4 Replies Latest reply on May 10, 2018 5:31 AM by J. R.

    Finding the maximum cross-sectional area of a body along an axis (VB.NET)

    J. R.

      Hello,

       

      I'm having an advanced problem that I'm unable to solve with my current knowledge. I have a body in a model, and my goal is to find the maximum cross-sectional area of that body along the Z axis via VB.NET macro. There might be some other bodies around, so the macro must evaluate that particular body only.

       

      A screenshot for illustration purposes:

       

      area.jpg

       

      I placed the Plane 1 at the location where I know the maximum cross-sectional area is, but the plane is just for illustration purposes. For a different model or a different shape, that maximum cross-section might be somewhere else along the Z axis.
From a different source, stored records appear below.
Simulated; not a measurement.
{"formula": "Fr3AuS2", "space_group": "R-3c", "property": "band gap", "method": {"name": "HSE06, without phonons or spin–orbit coupling, but for the values that name the coupling", "program": "dft", "known_error": "In our tests on 150 semiconductors to which it gave 1 to 4 eV, HSE06 missed the measured gap by 0.3 eV on average, and was up to about 1 eV too narrow in ionic ones."}, "notes": ["The change that spin–orbit coupling makes to the gap is from HSE06 made self-consistent with it.", "The remaining notes are on the crystal's structure and ground state.", "Nearly all the compounds of Fr from which the hull is built are copies of like elements' compounds, so a missing competing phase is likelier than usual."], "values": {"band_gap_eV": 2.65, "gap_type": "direct", "valence_top_at": "Γ", "conduction_bottom_at": "Γ", "least_direct_gap_eV": 2.65, "band_gap_with_spin_orbit_eV": 2.6, "least_direct_gap_with_spin_orbit_eV": 2.6}, "structure": {"cell": {"a": 9.568, "c": 18.695}, "sites": [["Fr", "18e", 0.2817, 0, 0.25], ["Au", "6b", 0, 0, 0], ["S", "12c", 0, 0, 0.1239]], "relaxed_in": "r²SCAN+rVV10", "starting_structure": "a guess, made by putting other elements into another crystal's structure, with its cell estimated from like compounds, by learned potentials and a fit to DFT's volumes"}, "ground_state": {"method": "r²SCAN+rVV10", "program": "dft", "energy_above_hull_meV_per_atom": 0, "band_gap_eV": 2.03, "band_gap_with_spin_orbit_eV": 1.98, "magnetic_order": "none"}, "run_times": {"this_property": ["HSE06 single point with band energies (12 atoms, 16 k-points, bands at 2 k-points): 27 s on 32 vCPUs (Intel Xeon).", "HSE06 single point (12 atoms, 9 k-points): 15 s on 16 vCPUs (Intel Xeon).", "HSE06+SOC single point (12 atoms, 9 k-points): 5.5 min on 32 vCPUs (Intel Xeon).", "Together these used 3.2 vCPU-hours."]}}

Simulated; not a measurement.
{"formula": "YIrSi3", "space_group": "I4mm", "property": "plasma frequency and Fermi velocity", "method": {"name": "r²SCAN", "program": "The DFT code and BoltzTraP2 26.3.1", "known_error": "In our tests on 28 metals, its plasma frequencies missed the measured ones by 13% in the median and were mostly too high, most of all in the magnets Fe and FeSn, at 1.7 and 2.6 times the measured."}, "notes": ["BoltzTraP2 interpolated the bands from 264 irreducible k-points. The sums over the Fermi surface are at 300 K, without spin–orbit coupling. The plasma frequency is Drude's, unscreened. All electrons are taken to have one mean free path λ, which isn't calculated. Correlations that make electrons heavier are left out."], "values": {"plasma_frequency_eV": 4.17, "rms_fermi_velocity_1e5_m_per_s": 6.81, "resistivity_times_mean_free_path_1e-16_ohm_m2": 20.1, "lowest_plasma_frequency_eV": 4.17, "highest_plasma_frequency_eV": 4.18, "resistivity_times_mean_free_path_along_best_axis_1e-16_ohm_m2": 18.1, "resistivity_times_mean_free_path_along_worst_axis_1e-16_ohm_m2": 21.3}, "structure": {"cell": {"a": 4.174, "c": 9.784}, "sites": [["Y", "2a", 0, 0, 0], ["Ir", "2a", 0, 0, 0.3452], ["Si", "2a", 0, 0, 0.5827], ["Si", "4b", 0, 0.5, 0.233]], "relaxed_in": "r²SCAN", "starting_structure": "a calculated one from the Materials Project"}, "ground_state": {"method": "r²SCAN", "program": "dft", "energy_above_hull_meV_per_atom": 5, "magnetic_order": "none"}, "notes_on_the_results": {"notes": ["The plasma frequency is 4.17 eV in the ab plane and 4.18 along c, with a root mean square of 4.17.", "The resistivity times λ is 21.3 × 10⁻¹⁶ Ω m² in the ab plane and 18.1 along c, with a harmonic mean of 20.1."]}, "run_times": {"this_property": ["r²SCAN single point with band energies, 3 runs (5 atoms, 512 k-points): from 7 s (bands at 89 k-points) to 19 s (bands at 320 k-points) on 4 vCPUs, summing to 36 s.", "BoltzTraP2, band interpolation and Boltzmann transport, 2 runs (5 atoms, 4 bands): 7 s (264 irreducible k-points) and 8 s (89 irreducible k-points) on 4 vCPUs (AMD EPYC).", "Together these used 3.4 vCPU-minutes."]}}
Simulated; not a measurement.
{"formula": "LiGaSi2O6", "space_group": "C2/c", "property": "surface energy and band edges", "of": {"face": "(0 0 1)", "termination": "O, with O at 0.49 Å and O at 0.62 Å beneath it as cut"}, "method": {"name": "r²SCAN on a slab", "program": "dft"}, "notes": ["The cut breaks 4.9 Ga–O (1.99 Å), 4.9 Li–O (2.15 Å) and 4.9 Si–O (1.63 Å) bonds per nm², for the two new faces together.", "The slab is bare and stoichiometric. A learned potential (PET-OMat) chose its cut and starting positions, from which r²SCAN relaxed it, with its middle held.", "The remaining notes are on the crystal's structure and ground state.", "The gap in r²SCAN is typically 20 to 30% too narrow, by our tests."], "caution": "Some of these results are doubtful; see the notes after them.", "structure": {"cell": {"a": 9.563, "b": 8.594, "c": 5.274, "beta": 110.34}, "sites": [["Li", "4e", 0, 0.243, 0.25], ["Ga", "4e", 0, 0.5987, 0.25], ["Si", "8f", 0.2026, 0.0912, 0.7383], ["O", "8f", 0.114, 0.4159, 0.1444], ["O", "8f", 0.133, 0.2616, 0.6707], ["O", "8f", 0.1432, -0.0034, 0.4537]], "relaxed_in": "r²SCAN", "starting_structure": "a measured one from the Crystallography Open Database", "slab": {"atoms": 60, "thickness_A": 14.8, "surface_cell": {"a": 6.43, "b": 6.43, "gamma": 96.1}}}, "values": {"surface_energy_J_per_m2": null, "ionisation_energy_eV": null, "electron_affinity_eV": null}, "ground_state": {"method": "r²SCAN", "program": "dft", "energy_above_hull_meV_per_atom": 13, "magnetic_order": "none"}, "notes_on_the_results": {"notes": ["More than 3.5 Å below the face, neighbouring atoms move 0.6 Å against each other as the slab relaxes, so it may no longer be a piece of this crystal. So its figures are unreliable, and none is given as a value."], "on_the_method": {"known_error": "None applies, since it gives no value."}}, "run_times": {"this_property": ["The learned potential PET-OMat, first guess at the structure, which DFT may not use (20 atoms): 9 s on 4 vCPUs (AMD EPYC).", "The learned potential PET-OMat, screening and relaxations of candidate slabs, 4 runs: from 4.4 min (at most 128 atoms, 1 face) to 11 min (at most 128 atoms, 14 faces) on 16 vCPUs, summing to 26 min.", "r²SCAN relaxation in a fixed cell, 7 runs (cell with vacuum): from 10 s (40 atoms, 12 k-points, 5 steps) to 68 s (100 atoms, 8 k-points, 11 steps) on 16 vCPUs (AMD EPYC), summing to 3.9 min.", "r²SCAN single point, 9 runs (cell with vacuum): from 13 s (60 atoms, 6 k-points) to 43 s (100 atoms, 12 k-points) on 16 vCPUs (AMD EPYC), summing to 3.5 min.", "r²SCAN single point, 4 runs: from 10 s (20 atoms, 4×4×4 k-mesh) to 18 s (40 atoms, 6 k-points, cell with vacuum) on 4 vCPUs (AMD EPYC), summing to 54 s.", "r²SCAN single point with band energies, 3 runs (cell with vacuum): from 32 s (60 atoms, 16 k-points, bands at 29 k-points) to 2.1 min (100 atoms, 12 k-points, bands at 22 k-points) on 16 vCPUs (AMD EPYC), summing to 3.8 min.", "r²SCAN single point with band energies, 2 runs (20 atoms, bands at 1 k-point): 8 s (30 k-points) and 9 s (36 k-points) on 4 vCPUs (AMD EPYC).", "HSE06 single point with band energies (20 atoms, 30 k-points, bands at 1 k-point): 13 s on 16 vCPUs (AMD EPYC).", "HSE06 single point, 2 runs (6 k-points, cell with vacuum): 36 s (40 atoms) and 66 s (60 atoms) on 16 vCPUs (AMD EPYC).", "Together these used 10 vCPU-hours.", "These runs were for 4 cuts of its faces together."]}}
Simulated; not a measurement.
{"formula": "Zr2Ni3CuIn2", "space_group": "P3m1", "property": "electric field gradients and quadrupole couplings", "method": {"name": "r²SCAN", "program": "our DFT code", "known_error": "In our tests on 74 crystals, 83 quadrupole couplings of various elements lay typically 10% from the measured ones, and within 25% four times in five, though small ones can be far off."}, "notes": ["The gradients are for atoms at rest. Vzz is the tensor's principal value of largest size. A coupling is the size of eQVzz/h, for the isotope's tabulated quadrupole moment Q (Stone, IAEA, INDC(NDS)-0833, 2021). A site's number counts its element's sites in the structure's order.", "Spin–orbit coupling is left out, which can move the gradients at and beside In. In our tests it moved some heavy elements' by next to nothing, and Bi's in Bi₂Se₃ by over half."], "caution": "Some of these results are doubtful; see the notes after them.", "values": {"sites": {"Zr1": {"Vzz_1e21_V_per_m2": -6.11, "asymmetry": 0.0, "isotope": "91Zr", "quadrupole_coupling_size_MHz": 26.0, "highest_NQR_line_MHz": 7.8}, "Zr2": {"Vzz_1e21_V_per_m2": -4.53, "asymmetry": 0.0, "isotope": "91Zr", "quadrupole_coupling_size_MHz": 19.3, "highest_NQR_line_MHz": 5.79}, "Ni1": {"Vzz_1e21_V_per_m2": -1.95, "asymmetry": 0.0, "isotope": "61Ni", "quadrupole_coupling_size_MHz": 7.64, "highest_NQR_line_MHz": 3.82}, "Ni2": {"Vzz_1e21_V_per_m2": -0.87, "asymmetry": 0.0, "isotope": "61Ni", "quadrupole_coupling_size_MHz": 3.42, "highest_NQR_line_MHz": 1.71}, "Ni3": {"Vzz_1e21_V_per_m2": -2.17, "asymmetry": 0.0, "isotope": "61Ni", "quadrupole_coupling_size_MHz": 8.52, "highest_NQR_line_MHz": 4.26}, "Cu": {"Vzz_1e21_V_per_m2": -2.75, "asymmetry": 0.0, "Vzz_axis": "along c (along its bonds to Ni and Zr)", "isotope": "63Cu", "quadrupole_coupling_size_MHz": 14.6, "highest_NQR_line_MHz": 7.3}, "In1": {"Vzz_1e21_V_per_m2": 20.3, "asymmetry": 0.0, "isotope": "115In", "quadrupole_coupling_size_MHz": 378, "highest_NQR_line_MHz": 63.0}, "In2": {"Vzz_1e21_V_per_m2": 21.2, "asymmetry": 0.0, "isotope": "115In", "quadrupole_coupling_size_MHz": 396, "highest_NQR_line_MHz": 66.0}}}, "structure": {"cell": {"a": 4.318, "c": 7.981}, "sites": [["Zr", "1a", 0, 0, 0], ["Zr", "1b", "1/3", "2/3", 0.4874], ["Ni", "1a", 0, 0, 0.3337], ["Ni", "1a", 0, 0, 0.6558], ["Ni", "1b", "1/3", "2/3", 0.1484], ["Cu", "1b", "1/3", "2/3", 0.8351], ["In", "1c", "2/3", "1/3", 0.2436], ["In", "1c", "2/3", "1/3", 0.7322]], "relaxed_in": "r²SCAN", "starting_structure": "a calculated one from the Open Quantum Materials Database"}, "ground_state": {"method": "r²SCAN", "program": "our DFT code", "energy_above_hull_meV_per_atom": 20, "magnetic_order": "none"}, "notes_on_the_results": {"notes": ["By Löwdin's projections, Cu's d orbitals hold 9.68 electrons, and dxy + dx²−y² − (dxz + dyz)/2 − dz² is 0.00, with z along the axis of Vzz. These counts move charge from anions to cations, so they compare only between sites with like neighbours, and to about 0.03 electron. A positive imbalance makes Vzz more positive, but uneven p orbitals, which aren't counted, often outweigh it.", "The gradient at Ni1, Ni2 and Ni3 is less sure than the known error says. In our repeats of gradients over 0.3 × 10²¹ V/m² that passed our other checks, our DFT code's and VASP's sizes differed by over a quarter at 17 of 48 sites of Ni and 12 of 44 of Ir, against 4% of all others.", "At Zr1, Zr2, Ni1, Ni2, Ni3, In1 and In2, a coarser mesh of k-points may change the gradient by up to a quarter, or by 0.04 × 10²¹ V/m² where it is small."]}, "run_times": {"this_property": ["Our DFT code, r²SCAN single point with electric field gradients, 2 runs (8 atoms): 33 s (1,800 k-points) and 52 s (3,600 k-points) on 16 vCPUs (AMD EPYC).", "Our DFT code, r²SCAN single point (8 atoms, 972 k-points): 72 s on 4 vCPUs (AMD EPYC).", "Together these used 27 vCPU-minutes."]}}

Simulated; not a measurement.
{"formula": "TiCr2", "space_group": "P6_3/mmc", "property": "the elastic constants, and the bulk, shear and Young's moduli", "method": {"name": "small strains, starting from the crystal as relaxed in rev-vdW-DF2", "program": "VASP 6.6.1", "run_in": "rev-vdW-DF2", "as_run": ["VASP strained the relaxed crystal, in rev-vdW-DF2."], "in_general": "The cell is strained slightly along each independent direction, its atoms are relaxed, and the elastic constants are read from the stresses, in the ground state's own method and magnetic order. The moduli are Hill's means for a dense polycrystal at 0 K. They say how a perfect crystal gives at first, and nothing of when it yields or breaks. Our DFT code, VASP or ABINIT gives the forces and stresses, and our own scripts fit the constants to them. Outside our DFT code they also relax the atoms, and they correct VASP's stress for its cutoff."}, "notes": ["VASP strained the relaxed crystal, in rev-vdW-DF2."], "values": {"bulk_modulus_in_GPa": 206, "shear_modulus_in_GPa": 70, "Young's_modulus_in_GPa": 189}, "structure": {"cell": {"a": 4.848, "c": 7.773}, "sites": [["Ti", "4f", "1/3", "2/3", 0.0605], ["Cr", "2a", 0, 0, 0], ["Cr", "6h", 0.8301, 0.6602, 0.25]], "relaxed_in": "rev-vdW-DF2", "starting_structure": "a measured one from the Crystallography Open Database"}, "notes_on_the_results": {"notes": ["Elastic constants in GPa (atoms relaxed under strains of about 2%, x along a and y in the plane of a and b): C₁₁ = 322, C₁₂ = 148, C₁₃ = 154, C₃₃ = 299, C₄₄ = 54.7.", "A polycrystal, by Hill's mean: bulk modulus 206 GPa, shear modulus 70.1 GPa, Young's modulus 189 GPa, Poisson's ratio 0.35."]}, "run_times": {"this_calculation": ["The learned potential PET-OMat, finite-difference Hessian to precondition DFT's relaxation, 4 runs (12 atoms): 10 s each on 4 vCPUs (AMD EPYC), summing to 40 s.", "VASP, rev-vdW-DF2 relaxation in a fixed cell for the elastic constants, 4 runs (12 atoms, 1,152 k-points, 2 steps): 7.3 to 40 min each on 16 vCPUs (AMD EPYC), summing to 87 min.", "Together these used 23 vCPU-hours."]}}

I need my macro to find that spot on it's own, and tell me the location and area values of that cross-section with a reasonable precision.

       

      I'm actually doing this with virtual bodies to speed things up. The closest solution I could think of was measuring the boundaries of the model, slicing it into, say 100 slices, and measuring area of each slice to find the one with the largest area. But this is a very crude method, I'm sure there's a more elegant one. I also thought of producing an outline (shadow) of the body on a plane, and measuring it's area, but with certain body shapes, this might produce inaccurate results. Bottom line, I want avoid using features and sketches at all costs.

       

      I would be grateful if you could suggest some ideas.

       

      Thanks in advance!

        • Re: Finding the maximum cross-sectional area of a body along an axis (VB.NET)
          Terry Raymond

          Wow that is an interesting and seemingly difficult problem to solve, especially if there are no predefined conditions on the shape of the body.

           

          If the bodies can have complex profiles (moon shapes, hollow, etc), your described method is probably best. You might add an iteration to zero in on the largest cross section.

           

          If above is too slow, and your profiles are solid and aren’t too crazy, take a look at Body2::GetExtremePoints.  You could run that in a few directions to get an idea where the largest cross section is located, and then check those and nearby cross sections for the largest.